There seems to be a battle in the market between those who believe stocks are in, or are nearly in, a bubble (that should remind investors of 2007, 2000, or another time when the market was significantly overvalued), and those who believe all is well, things may be a bit frothy but hang in there – that kind of thing.
This could be the result of who is driving news flow.
People with boring diversified portfolios (and good on ya for that) probably see this as less of a big deal, given steady appreciation in stocks. Those with big positions in the momentum names that were hammered in the last week – one of the worst in terms of performance for hedge funds relative to the S&P since 2001, according to Goldman – might see it differently.
Really, what’s happened is that the more speculative areas of the market have been the focal point for some serious gains, and now, a good deal of selling. Sure, the biotechnology stocks aren’t at the point experienced by homebuilders and financial stocks in 2007, but who would want that anyway?
Citigroup is still down about 90 percent from its peak all those years ago. And financials are the only sector since October 2007 that still boast a negative total return (it’s not a close call, either – it’s still like negative 30 percent).
Bank of America/Merrill Lynch said in a note that the average biotech stock trades at 24 times sales, the highest since the tech bubble.

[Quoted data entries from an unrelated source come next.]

tetragonal SiS2 (space group I-42d); revPBE; harmonic mean of the directional hole effective masses: 1.504 m₀
Ca$_4$PSbO (space group #107); DFT-PBE; calculated E$_g$^dir: 1.318 eV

crystal  case  theory  remark  log10(equilibrium coverage) of the molecularly adsorbed species at 250 °C, as a fraction of sites and with reactions neglected
amorphous Si3N4 with 4.3 NH2 and 4.3 NH per nm²  tris(acetylacetonato)ruthenium adsorbed on a full inhibitor layer of acetic acid (bound by AcOH + NH2* → C2H3O2* + NH3; 4.3 per nm²), 1.16 nm² cell, gas at 10 Pa  transition-state theory on rev-vdW-DF2//r²SCAN+rVV10  not checked against measurements; crowded by its periodic images; one patch of a glass that a learned potential made; the slab has a lower form; with estimated vibrations  -7.9
bare Ru(0001) surface  pentakis(dimethylamido)tantalum adsorbed on a full inhibitor layer of aniline (bound by aniline → C6H6N* + ½ H2; 1.9 per nm²), less one molecule per cell,, supercell area 1.57 nm², p_gas = 10 Pa  transition-state theory on r²SCAN+rVV10  not checked against measurements; with estimated vibrations  -3.3
OH-terminated amorphous SiO2 (4.1 OH nm⁻²)  Mo(CO)6 adsorbed on a full inhibitor layer of trimethoxy(phenyl)silane (bound by SiPh(OMe)3 + H* → SiC8H11O2* + CH4O; 2.1 per nm²), supercell area 1.45 nm², p_gas = 10 Pa  transition-state theory on r²SCAN+rVV10  not checked against measurements; one patch of a glass that a learned potential made; the slab has a lower form; with estimated vibrations  -7.3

First-principles data

bcc Mo, (0 0 1) face, 6.3 Å film by GGA-PBEsol => electron work function 3.95 eV [measured: work function = 4.5 eV (single crystal, (001) face, thermionic emission)]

crystal; case; theory; remark; result
Sr-site co-substituted SrTiO3 perovskite (1 Bi + 1 Li, 8-f.u. cell); minimum-energy configuration among those examined, no residual stress, sp. gr. P4mm; DD-PBE0 on r²SCAN+rVV10 geometries; not checked against measurements; theoretical bandgap energy 3.6 eV
antipolar orthorhombic (Pbca) ZrO2 with Ca on 3.12% of the cation sites and compensating vacancies on 1.56% of the O sites; clamped to the polar phase's (111) plane at -3% biaxial strain, in its own lowest orientation, one quasi-random Zr31CaO63 cell; LDA; not checked against measurements; theoretical bandgap energy (counting any defect levels) 3.7 eV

Still, BofA/ML is sticking to its premise: “While we continue to recommend that investors fade secular growth stocks (and bond proxies) in favor of inexpensive cyclicals, overall market fundamentals remain favorable, and the frothy spots appear well contained. Equity bubbles rarely happen when everybody is talking about bubbles, and equity sentiment remains subdued, unlike the bullish levels of 2000.”
Whole load of assumptions in that sentence – equity bubbles rarely happen when everybody is talking about them? Sure didn’t feel that way in 2000 and 2007. And frothy spots are pretty contained when the baseline is still that it hasn’t engulfed the majority of the market the way it did in 2000.
This isn’t to say BofA is wrong on this front. The market doesn’t, as a whole, feel as overwhelmingly overpriced as it did in the 2007 period or in 2000. Indeed, even the IPO market, which has been chock-a-block with unprofitable companies, including a lot of biotech names, has not extended its gains to levels comparable to the 2000 tech bubble.
So, a bit more of a correction is certainly possible, and those who believed the market would churn its way through the year are pretty much on target for now. The S&P gained 1.3 percent in the first quarter, and a repeat of that for three more quarters for a 5.5 percent or so price change in the year wouldn’t seem out of line with expectations.
Investors should get a reasonable clue of the path of consumer spending as the nation’s automakers release data on their sales in March. GM, Ford and Toyota are expected to see smaller sales gains than Chrysler, but the hope is for slightly better sales as payback for recent weather-linked sogginess, right when the market is hoping to see such encouraging news.
Morgan Stanley sees this as the case, noting that one of its proprietary indicators of consumer activity is seeing a rebound in housing, auto sales and other consumer areas, while Goldman Sachs last week wrote that “we believe that dealer traffic experienced an inflection point mid-month,” anticipating a seasonally adjusted annual rate of car sales to come in at 16 million.